The iMac stopped working again. I'm going to go nuts. As of today, I've taken this computer back to the Apple store a total of four times. Four times!
Each time I lose precious energy and hours that could be spent finishing the film. I pack up this 30lb computer and hope with desperation that I don't get in a car wreck, drop and break the computer, get robbed, or otherwise damage the computer en route to the Genius Bar.
All of the above is complicated by my lack of sleep and sheer exhaustion from carrying the 30lb cumbersome box. By the time I finally get to the Genius Bar, I'm ready to pass out. Then they ask me again what's wrong--after I've just spent time writing it the appointment notes, explaining to the person who checks me in for my appointment in the store, and the handful of employees who helped me the last time I was in for the same problem. When I have to go through the entire lengthy story yet again at the Genius Bar, I'm void of patience.

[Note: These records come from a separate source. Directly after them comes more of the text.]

Relaxed structures from a DFT study of the Ga vacancy at the threading mixed (a+c) dislocation in GaN (P63mc)

They can include metastable forms and reference structures, such as a clean host or a free molecule. Learned potentials proposed many of the starting structures, and made any amorphous part.

The defect in the dipole's cell (Ga335N336, charge -1), relaxed in r2SCAN:
671
Lattice="19.2073 -19.3712 2.4399 18.9034 19.3712 -3.2153 0 0 10.3674" pbc="T T T"
N 16.953 11.996 -1.865
N 23.343 11.989 -1.776
N 15.471 14.852 -1.819
N 21.724 9.211 -1.749
N 20.173 11.982 -1.748
N 18.724 14.769 -1.663
Ga 13.678 10.17 -1.553
N 21.92 14.76 -1.634
Ga 28.137 7.376 -1.455
N 17.447 17.576 -1.464
Ga 15.302 7.292 -1.376
N 20.623 17.536 -1.444
Ga 16.897 10.121 -1.27
Ga 26.481 10.135 -1.341
Ga 15.335 12.958 -1.323
Ga 23.317 10.152 -1.154
Ga 24.948 12.903 -1.171
Ga 18.563 7.351 -1.122
Ga 21.785 7.384 -1.052
Ga 24.958 7.416 -1.146
Ga 20.125 10.132 -1.133
Ga 18.573 12.901 -1.128
Ga 21.779 12.904 -1.081
Ga 26.73 4.722 -1.042
Ga 17.146 15.706 -1.014
Ga 20.372 4.613 -0.882
Ga 23.575 4.642 -0.891
Ga 20.354 15.673 -0.944
Ga 35.302 1.003 -0.682
Ga 28.633 2.091 -0.709
Ga 19.071 18.456 -0.737
Ga 32.158 1.305 -0.627
Ga 19.16 1.823 -0.598
Ga 22.328 1.866 -0.595
Ga 25.497 1.913 -0.632
N 32.385 4.852 -0.619
Ga 30.322 -0.539 -0.486
Ga 21.071 -0.926 -0.274
Ga 24.235 -0.886 -0.293
Ga 27.38 -0.802 -0.311
N 7.063 4.639 -0.291
Ga 33.953 3.836 -0.246
Ga 12.852 0.541 -0.118
N 10.34 4.575 -0.118
N 8.851 7.393 -0.069
Ga 26.224 -3.627 0.036
Ga 9.877 0.842 0.029
Ga 3.552 0.921 0.032
Ga 6.722 0.913 0.031
N 31.308 -4.385 0.113
N 10.518 10.203 0.096
Ga 5.421 3.696 0.246
N 12.114 7.325 0.217
Ga 16.794 -3.799 0.318
Ga 29.503 -3.527 0.262
Ga 8.64 3.665 0.323
Ga 28.024 -6.372 0.362
N 13.699 4.415 0.397
Ga 7.196 6.468 0.442
N 13.722 10.179 0.42
N 28.032 7.404 0.489
Ga 11.917 3.579 0.553
Ga 10.421 6.414 0.634
N 15.334 7.281 0.598
N 26.429 10.159 0.604
N 15.372 12.969 0.645
Ga 31.272 -6.28 0.721
N 12.199 -4.775 0.723
N 16.921 10.121 0.696
Ga 15.396 -6.59 0.82
N 18.579 7.329 0.842
N 24.923 7.409 0.802
N 20.125 10.131 0.825
N 23.293 10.16 0.797
N 18.575 12.914 0.833
N 24.904 12.935 0.778
N 10.642 -7.446 0.891
N 17.15 4.505 0.95
N 29.853 4.588 0.862
N 26.62 4.693 0.894
N 21.781 7.37 0.902
Ga 12.079 9.207 0.863
N 21.755 12.924 0.874
N 17.128 15.725 0.947
N 33.474 -1.626 0.989
Ga 13.671 6.289 1.016
Ga 29.659 6.53 0.977
N 20.323 15.701 1.013
N 20.389 4.58 1.078
N 23.557 4.616 1.063
Ga 28.043 9.23 1.086
Ga 13.688 12.062 1.066
Ga 13.843 -4.072 1.181
Ga 33.119 -3.503 1.233
N 28.648 1.982 1.221
Ga 15.277 9.176 1.192
N 19.036 18.492 1.218
N 7.56 -7.408 1.256
Ga 12.274 -6.589 1.332
N 9.224 -4.67 1.273
N 35.343 1.039 1.275
N 32.204 1.362 1.32
N 25.527 1.87 1.328
Ga 16.93 11.985 1.35
N 30.31 -0.683 1.388
N 16.025 1.63 1.371
N 19.185 1.779 1.362
N 22.354 1.831 1.363
Ga 16.961 6.403 1.42
Ga 26.534 6.526 1.397
Ga 18.516 9.201 1.417
Ga 24.894 9.243 1.379
Ga 15.434 14.806 1.386
Ga 10.704 -9.251 1.516
N 6.16 -4.617 1.502
Ga 28.166 3.792 1.517
Ga 21.728 9.223 1.479
Ga 20.159 11.977 1.477
Ga 23.345 11.988 1.457
N 11.204 -1.985 1.567
N 27.383 -0.875 1.64
Ga 15.647 3.499 1.622
Ga 20.207 6.451 1.576
Ga 23.396 6.475 1.564
Ga 18.695 14.747 1.557
Ga 21.899 14.745 1.594
N 8.056 -1.852 1.684
N 14.772 -1.358 1.715
N 17.914 -1.058 1.736
N 21.092 -0.967 1.683
N 24.254 -0.929 1.661
Ga 35.125 -0.843 1.71
N 34.023 3.898 1.687
Ga 9.168 -6.511 1.79
N 4.891 -1.836 1.754
N 12.836 0.568 1.812
Ga 18.838 3.652 1.771
Ga 22.027 3.696 1.807
Ga 25.169 3.729 1.756
Ga 17.415 17.538 1.759
Ga 20.592 17.513 1.782
Ga 10.829 -3.824 1.851
Ga 32.062 -0.529 1.876
N 19.876 -3.752 2.026
N 23.036 -3.715 1.956
N 26.246 -3.684 2
N 3.582 0.942 1.988
N 6.749 0.939 1.986
N 9.893 0.881 1.981
Ga 30.446 1.914 2.022
Ga 33.84 2.032 2.043
N 30.681 4.021 2.043
N 19.856 -14.724 2.149
N 23.044 -14.728 2.101
Ga 7.765 -3.712 2.138
Ga 17.686 0.826 2.124
Ga 20.827 0.908 2.106
Ga 23.998 0.947 2.084
Ga 27.205 1.002 2.051
N 21.608 -11.984 2.242
N 24.812 -11.973 2.238
N 23.258 -9.229 2.249
N 21.618 -6.49 2.185
N 24.812 -6.464 2.174
N 29.523 -3.61 2.225
N 5.449 3.72 2.205
N 16.692 -14.665 2.301
N 20.079 -9.25 2.336
N 26.478 -9.204 2.315
N 28.05 -6.413 2.328
N 16.772 -3.879 2.255
Ga 4.629 -3.696 2.254
Ga 14.657 0.577 2.263
N 8.671 3.699 2.286
N 18.443 -11.972 2.379
N 18.467 -6.538 2.361
Ga 22.729 -1.842 2.404
Ga 25.894 -1.8 2.402
Ga 29.075 -1.687 2.365
Ga 12.886 -1.409 2.413
Ga 9.704 -1.004 2.386
Ga 6.515 -0.932 2.446
N 7.221 6.487 2.403
Ga 19.583 -18.442 2.49
Ga 16.399 -2.033 2.54
Ga 19.566 -1.886 2.453
Ga 3.338 -0.924 2.476
N 11.95 3.595 2.511
Ga 32.436 4.693 2.515
N 16.919 -9.254 2.585
N 10.457 6.431 2.601
Ga 21.436 -15.682 2.691
N 15.285 -11.926 2.669
N 31.336 -6.298 2.698
Ga 21.495 -4.626 2.694
Ga 24.673 -4.588 2.677
Ga 11.561 1.699 2.714
Ga 2.027 1.849 2.704
Ga 5.199 1.85 2.696
Ga 8.377 1.817 2.719
Ga 18.256 -15.665 2.775
Ga 23.201 -12.91 2.83
Ga 23.232 -7.375 2.839
N 15.333 -6.553 2.759
Ga 27.928 -4.512 2.812
N 12.114 9.198 2.836
Ga 20.027 -12.923 2.898
Ga 21.681 -10.159 2.916
Ga 24.863 -10.13 2.901
Ga 20.081 -7.416 2.937
Ga 26.437 -7.333 2.901
Ga 18.389 -4.686 2.856
Ga 7.082 4.613 2.929
N 29.518 6.599 2.901
Ga 28.078 -10.114 3.031
N 13.769 -9.229 2.988
N 13.723 -3.773 2.997
N 13.736 6.301 2.994
N 27.964 9.246 3.034
N 13.715 12.066 3.041
Ga 16.88 -12.892 3.088
Ga 18.529 -10.171 3.08
Ga 29.676 -7.274 3.136
Ga 10.35 4.532 3.095
Ga 8.841 7.38 3.146
N 12.148 -11.871 3.183
Ga 16.958 -7.445 3.216
N 33.099 -3.527 3.185
N 15.309 9.171 3.165
N 12.206 -6.521 3.271
Ga 15.315 -4.718 3.324
Ga 31.321 -4.411 3.326
N 26.463 6.485 3.347
N 24.857 9.23 3.327
Ga 10.485 10.197 3.307
N 16.955 11.992 3.318
Ga 15.388 -10.156 3.402
N 28.066 3.739 3.443
N 16.986 6.38 3.387
Ga 12.076 7.301 3.427
N 18.53 9.194 3.379
N 21.717 9.213 3.434
N 20.171 11.983 3.435
N 23.339 11.993 3.408
N 15.478 14.837 3.359
Ga 13.753 -12.848 3.47
N 10.626 -9.2 3.455
N 20.192 6.426 3.534
N 23.351 6.446 3.516
N 18.725 14.767 3.52
N 21.92 14.761 3.55
N 15.552 3.522 3.55
Ga 13.758 4.425 3.643
Ga 29.609 4.824 3.575
Ga 13.676 10.169 3.63
Ga 13.833 -7.444 3.657
N 9.101 -6.461 3.733
N 35.097 -0.813 3.663
N 18.785 3.622 3.729
N 25.089 3.685 3.706
N 20.623 17.534 3.739
N 17.446 17.569 3.718
N 10.732 -3.735 3.787
N 32.066 -0.54 3.809
N 21.967 3.655 3.762
Ga 15.299 7.292 3.808
Ga 28.044 7.475 3.768
Ga 26.456 10.165 3.844
Ga 12.257 -10.11 3.862
Ga 16.896 10.119 3.914
Ga 15.337 12.949 3.861
Ga 12.347 -4.726 3.969
N 23.93 0.896 4.04
N 27.126 0.978 4.008
N 30.356 1.545 3.963
N 33.857 2.089 3.985
Ga 24.925 7.424 4.037
Ga 23.307 10.158 4.031
Ga 24.94 12.914 4.013
Ga 10.704 -7.417 4.136
N 7.698 -3.66 4.084
N 17.634 0.791 4.074
N 20.77 0.861 4.059
Ga 18.558 7.351 4.062
Ga 21.771 7.387 4.132
Ga 20.12 10.133 4.051
Ga 18.573 12.9 4.056
Ga 21.775 12.906 4.103
N 4.58 -3.659 4.206
Ga 33.441 -1.719 4.19
N 14.623 0.554 4.196
Ga 17.099 4.558 4.163
Ga 26.631 4.717 4.188
Ga 17.147 15.701 4.17
Ga 20.354 15.672 4.24
N 28.993 -1.73 4.315
N 12.83 -1.326 4.349
N 9.646 -0.952 4.346
Ga 20.355 4.613 4.303
Ga 23.528 4.647 4.301
N 19.615 -18.416 4.447
N 19.515 -1.938 4.407
N 22.677 -1.891 4.359
N 25.844 -1.848 4.357
N 3.293 -0.886 4.431
N 6.46 -0.886 4.402
Ga 19.071 18.453 4.447
Ga 7.586 -7.403 4.492
Ga 9.253 -4.691 4.516
N 16.396 -2.109 4.491
Ga 35.335 0.979 4.508
Ga 25.487 1.909 4.542
Ga 28.601 2.138 4.489
N 32.443 4.717 4.547
N 21.46 -15.658 4.646
N 21.447 -4.664 4.646
N 24.646 -4.619 4.638
Ga 32.248 1.26 4.555
Ga 15.996 1.712 4.593
Ga 19.157 1.822 4.585
Ga 22.324 1.863 4.587
N 18.282 -15.631 4.726
Ga 6.153 -4.63 4.736
Ga 30.317 -0.445 4.677
N 11.499 1.781 4.673
N 1.991 1.886 4.658
N 5.162 1.889 4.652
N 8.34 1.864 4.676
N 20.03 -12.901 4.848
N 23.215 -12.892 4.785
N 23.216 -7.388 4.794
N 18.315 -4.739 4.802
N 27.922 -4.54 4.782
Ga 11.15 -2.07 4.8
N 21.672 -10.153 4.867
N 24.873 -10.123 4.859
N 20.041 -7.43 4.885
N 26.445 -7.342 4.866
Ga 8.023 -1.884 4.91
Ga 21.071 -0.928 4.91
Ga 24.234 -0.891 4.891
Ga 27.375 -0.805 4.873
Ga 34.102 3.809 4.882
N 7.066 4.64 4.892
N 16.873 -12.852 5.032
N 18.503 -10.162 5.025
N 28.103 -10.114 4.997
Ga 4.861 -1.857 4.982
Ga 14.741 -1.279 4.952
Ga 17.894 -0.997 4.959
N 29.71 -7.29 5.111
Ga 12.851 0.541 5.065
N 10.341 4.576 5.066
N 8.853 7.396 5.114
Ga 18.072 -17.497 5.192
N 16.896 -7.47 5.159
Ga 23.015 -3.68 5.183
Ga 26.219 -3.629 5.224
Ga 9.878 0.842 5.213
Ga 3.557 0.919 5.216
Ga 6.724 0.912 5.215
Ga 23.077 -14.753 5.328
N 15.34 -10.157 5.344
N 15.203 -4.805 5.261
N 31.308 -4.395 5.285
Ga 19.865 -3.713 5.258
N 10.519 10.208 5.28
Ga 19.903 -14.757 5.377
N 13.7 -12.809 5.43
Ga 21.619 -6.465 5.416
Ga 24.799 -6.432 5.4
Ga 29.503 -3.538 5.429
Ga 5.426 3.696 5.43
N 12.114 7.327 5.401
Ga 16.765 -14.699 5.519
Ga 21.636 -11.996 5.473
Ga 24.823 -11.98 5.463
Ga 23.265 -9.219 5.478
Ga 26.468 -9.191 5.537
Ga 28.023 -6.372 5.548
Ga 16.795 -3.798 5.501
Ga 8.641 3.665 5.507
N 29.563 4.814 5.5
Ga 18.489 -11.995 5.614
Ga 20.105 -9.245 5.571
N 13.762 -7.467 5.597
Ga 18.491 -6.515 5.602
N 13.697 4.417 5.579
Ga 7.199 6.469 5.626
N 13.722 10.18 5.604
Ga 11.917 3.579 5.737
N 28.019 7.461 5.708
N 12.191 -10.108 5.802
Ga 16.967 -9.276 5.825
Ga 31.185 3.994 5.787
Ga 10.421 6.415 5.818
N 15.333 7.282 5.782
N 26.422 10.176 5.791
N 15.375 12.968 5.83
Ga 15.352 -11.989 5.903
Ga 31.272 -6.282 5.902
N 12.2 -4.767 5.907
N 16.921 10.121 5.881
Ga 15.396 -6.585 6.003
N 18.578 7.329 6.026
N 24.918 7.412 5.982
Ga 12.079 9.209 6.047
N 20.124 10.132 6.009
N 23.291 10.162 5.982
N 18.575 12.916 6.017
N 24.901 12.941 5.963
N 10.637 -7.427 6.075
N 17.15 4.505 6.134
N 26.675 4.681 6.135
N 21.781 7.371 6.087
N 21.755 12.925 6.058
N 17.129 15.729 6.132
Ga 13.84 -9.262 6.231
N 33.477 -1.668 6.151
Ga 13.67 6.29 6.199
Ga 29.651 6.579 6.162
N 20.323 15.703 6.197
N 20.39 4.581 6.264
N 23.563 4.62 6.253
Ga 28.037 9.269 6.293
Ga 13.69 12.063 6.251
Ga 12.257 -11.897 6.434
N 7.55 -7.388 6.437
Ga 13.844 -4.065 6.365
Ga 33.125 -3.537 6.412
N 28.656 2.071 6.436
Ga 15.277 9.176 6.376
N 19.037 18.496 6.401
Ga 12.273 -6.581 6.515
N 9.223 -4.662 6.456
N 35.357 1.026 6.464
N 32.275 1.288 6.47
N 19.184 1.779 6.545
N 22.352 1.832 6.545
N 25.514 1.875 6.497
Ga 16.931 11.984 6.535
N 30.288 -0.501 6.599
N 16.025 1.63 6.555
Ga 16.961 6.403 6.604
Ga 26.532 6.534 6.58
Ga 18.516 9.2 6.601
Ga 24.893 9.246 6.564
Ga 23.344 11.99 6.641
Ga 15.439 14.807 6.575
Ga 10.687 -9.23 6.696
N 6.158 -4.609 6.685
Ga 21.728 9.224 6.664
Ga 20.158 11.978 6.661
Ga 18.696 14.749 6.741
N 11.203 -1.982 6.751
N 24.254 -0.923 6.845
N 27.38 -0.84 6.818
Ga 15.652 3.498 6.809
Ga 28.34 3.918 6.816
N 34.14 3.872 6.82
Ga 20.208 6.451 6.761
Ga 23.397 6.478 6.753
Ga 21.899 14.747 6.778
N 4.891 -1.833 6.938
N 8.055 -1.848 6.867
N 14.772 -1.359 6.898
N 17.914 -1.059 6.92
N 21.092 -0.966 6.867
Ga 35.126 -0.851 6.893
Ga 25.192 3.734 6.932
Ga 17.416 17.546 6.944
Ga 9.162 -6.5 6.975
Ga 10.828 -3.82 7.035
Ga 32.106 -0.589 7.05
N 12.837 0.569 6.995
Ga 18.841 3.652 6.956
Ga 22.034 3.697 6.993
Ga 20.591 17.516 6.966
N 18.044 -17.456 7.145
N 23.038 -3.712 7.14
N 19.877 -3.752 7.21
N 26.25 -3.668 7.186
N 3.585 0.942 7.172
N 6.75 0.94 7.17
N 9.893 0.883 7.165
Ga 27.188 1.048 7.215
Ga 30.413 1.539 7.237
Ga 33.841 2.031 7.242
N 19.877 -14.722 7.328
N 23.052 -14.726 7.283
Ga 7.763 -3.707 7.322
Ga 17.687 0.826 7.308
Ga 20.826 0.91 7.289
Ga 23.996 0.952 7.269
N 21.615 -11.982 7.424
N 24.816 -11.969 7.422
N 23.261 -9.225 7.433
N 21.62 -6.488 7.368
N 24.816 -6.457 7.358
N 16.772 -3.88 7.438
Ga 4.626 -3.692 7.438
N 29.53 -3.556 7.376
Ga 14.658 0.577 7.446
N 5.454 3.72 7.389
N 16.755 -14.649 7.459
N 20.082 -9.248 7.519
N 26.482 -9.196 7.5
N 18.467 -6.541 7.545
N 28.057 -6.392 7.513
Ga 29.063 -1.645 7.534
N 8.674 3.699 7.47
N 18.455 -11.969 7.56
Ga 19.566 -1.887 7.636
Ga 22.73 -1.84 7.588
Ga 25.899 -1.783 7.588
Ga 12.885 -1.405 7.596
Ga 9.703 -1.002 7.57
Ga 6.514 -0.93 7.63
N 31.154 3.618 7.598
N 7.223 6.488 7.587
Ga 19.596 -18.449 7.675
Ga 16.399 -2.034 7.724
Ga 3.337 -0.924 7.66
N 11.951 3.595 7.695
N 15.303 -11.95 7.846
N 16.92 -9.262 7.768
N 10.459 6.431 7.785
Ga 21.45 -15.683 7.874
N 15.336 -6.555 7.942
N 31.338 -6.29 7.882
Ga 21.497 -4.625 7.877
Ga 24.679 -4.58 7.861
Ga 11.561 1.7 7.898
Ga 2.03 1.848 7.888
Ga 8.378 1.818 7.902
Ga 5.201 1.851 7.88
Ga 32.716 4.7 7.878
Ga 18.297 -15.669 7.954
Ga 23.206 -12.909 8.013
Ga 23.236 -7.372 8.023
Ga 18.389 -4.688 8.04
Ga 27.944 -4.482 7.993
N 12.116 9.199 8.02
Ga 20.039 -12.922 8.08
Ga 21.685 -10.156 8.099
Ga 24.867 -10.125 8.084
Ga 20.083 -7.414 8.121
Ga 26.444 -7.323 8.084
Ga 7.085 4.614 8.114
N 29.632 6.389 8.118
Ga 28.079 -10.111 8.215
N 13.779 -9.232 8.171
N 13.726 -3.774 8.183
N 13.739 6.301 8.178
N 27.998 9.195 8.232
N 13.716 12.069 8.225
Ga 16.909 -12.891 8.28
Ga 18.536 -10.169 8.263
Ga 29.678 -7.267 8.321
Ga 10.351 4.533 8.279
Ga 8.843 7.38 8.33
N 15.31 9.172 8.349
N 12.181 -11.88 8.369
Ga 16.959 -7.449 8.399
N 33.111 -3.533 8.367
N 12.212 -6.522 8.455
Ga 15.317 -4.72 8.507
Ga 31.348 -4.408 8.528
N 26.492 6.483 8.515
N 24.868 9.222 8.51
Ga 10.486 10.198 8.491
Ga 13.79 -12.85 8.634
Ga 15.393 -10.165 8.583
N 10.636 -9.201 8.637
N 16.991 6.38 8.571
Ga 12.078 7.301 8.61
N 18.532 9.194 8.563
N 15.558 3.523 8.736
N 20.201 6.426 8.718
N 23.373 6.445 8.704
Ga 13.838 -7.446 8.841
N 35.102 -0.804 8.845
N 28.368 3.862 8.795
Ga 13.762 4.425 8.827
N 9.104 -6.461 8.918
N 18.796 3.624 8.914
N 21.995 3.66 8.948
N 25.163 3.688 8.878
Ga 12.269 -10.11 9.045
N 10.734 -3.735 8.971
N 32.078 -0.562 8.98
Ga 30.206 4.573 9.079
Ga 12.349 -4.726 9.152
N 20.773 0.865 9.243
N 23.934 0.906 9.226
N 27.114 0.996 9.172
N 30.285 1.331 9.158
N 33.802 2.103 9.19
Ga 10.71 -7.416 9.318
N 7.699 -3.659 9.268
N 17.636 0.792 9.257
Ga 17.106 4.558 9.347
N 4.579 -3.656 9.39
Ga 33.457 -1.704 9.396
N 14.623 0.554 9.38
N 22.677 -1.888 9.542
N 25.842 -1.84 9.541
N 28.955 -1.767 9.474
N 12.83 -1.325 9.533
N 9.646 -0.952 9.53
N 19.624 -18.421 9.63
N 19.515 -1.936 9.591
N 3.292 -0.884 9.614
N 6.46 -0.885 9.587
Ga 7.582 -7.392 9.68
Ga 9.254 -4.69 9.7
N 16.396 -2.109 9.675
N 21.476 -15.659 9.829
N 21.448 -4.661 9.83
N 24.648 -4.616 9.82
Ga 15.998 1.712 9.777
N 1.984 1.888 9.842
N 5.159 1.889 9.836
N 18.324 -15.639 9.905
Ga 6.152 -4.625 9.921
N 11.499 1.781 9.857
N 8.339 1.864 9.86
N 20.042 -12.901 10.031
N 23.22 -12.892 9.969
N 24.874 -10.123 10.043
N 23.218 -7.386 9.978
N 26.446 -7.342 10.048
N 18.316 -4.738 9.985
N 27.929 -4.541 9.965
Ga 11.151 -2.069 9.983
N 21.676 -10.151 10.051
N 20.043 -7.428 10.068
Ga 8.023 -1.883 10.094
Ga 14.741 -1.279 10.136
Ga 17.894 -0.997 10.142
N 16.899 -12.857 10.222
N 18.51 -10.159 10.208
N 28.104 -10.113 10.181
Ga 4.86 -1.854 10.166
N 16.898 -7.468 10.342
N 29.713 -7.289 10.295
Ga 18.079 -17.502 10.375
N 15.203 -4.81 10.445
Ga 19.866 -3.712 10.442
Ga 23.017 -3.677 10.367
Ga 23.084 -14.753 10.513
N 15.352 -10.154 10.523
Ga 19.924 -14.757 10.565
N 13.759 -12.83 10.563
Ga 24.825 -11.979 10.647
Ga 21.621 -6.463 10.6
Ga 24.801 -6.431 10.583
Ga 16.824 -14.708 10.721
Ga 21.642 -11.994 10.657
Ga 23.267 -9.217 10.662
Ga 26.469 -9.191 10.72
Ga 18.505 -11.991 10.801
Ga 20.109 -9.242 10.755
N 13.763 -7.477 10.781
Ga 18.492 -6.512 10.785
N 12.204 -10.143 10.982
Ga 16.974 -9.272 11.01
Ga 15.376 -11.98 11.092
Ga 13.843 -9.274 11.416
Ga 12.29 -11.948 11.602
N 18.026 -17.452 12.328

Add to it: about 75% of the employees who help have either belittled me, asked dumb questions, had no clue how to help, or were so unwilling to help that I was shocked they even worked for Apple. It's completely maddening. One dude was even stingy with packing tape. (He said me they ran out, but I felt like he was lying.)
At this point, I've almost lost my faith in Apple and I've been one of their brand loyalists since I played Oregon Trail on one of their tiny black and green screens. The experiences I've had with this computer, and trying to get it fixed are enough for anyone to throw their hands in the air and walk away.*
A lot of people I know would fuss more than I have about all of this, but I've worked retail so I know how tough it can get. This is a computer problem; it's not the end of the world. I don't wanna lose my mind in public over such nonsense no matter how close I am to crazy.
It's really tough when you've been working on something this hard, for this long, and you're this close to being finished. Little things like this become much bigger and more powerful than they should be because of the circumstances. Especially when you have others waiting on you. It stinks.
But these are the breaks of the game, folks. Indie film making ain't for the faint of heart. Every step is a challenge. Everyone questions your decisions. Expensive equipment and technology will fail when you need it most. For every victory, there's another battle waiting to be won. In the face of each challenge, you have to ask yourself, "How badly do I want it?"
This ain't over yet.
*There have been one or two Apple employees who have been my saving graces. A FCP expert at the Crabtree store was really helpful. I'm guessing he could see the vacancy in my eyes, tears welling up, or my quivering lip--signs that I'm about to lose it completely. Despite my best efforts to keep my composure, though, he had the smarts to realize I was completely worn out and he was really kind to me. He helped fix the problem and offered the courtesies I would expect from someone representing Apple. For that I am incredibly grateful.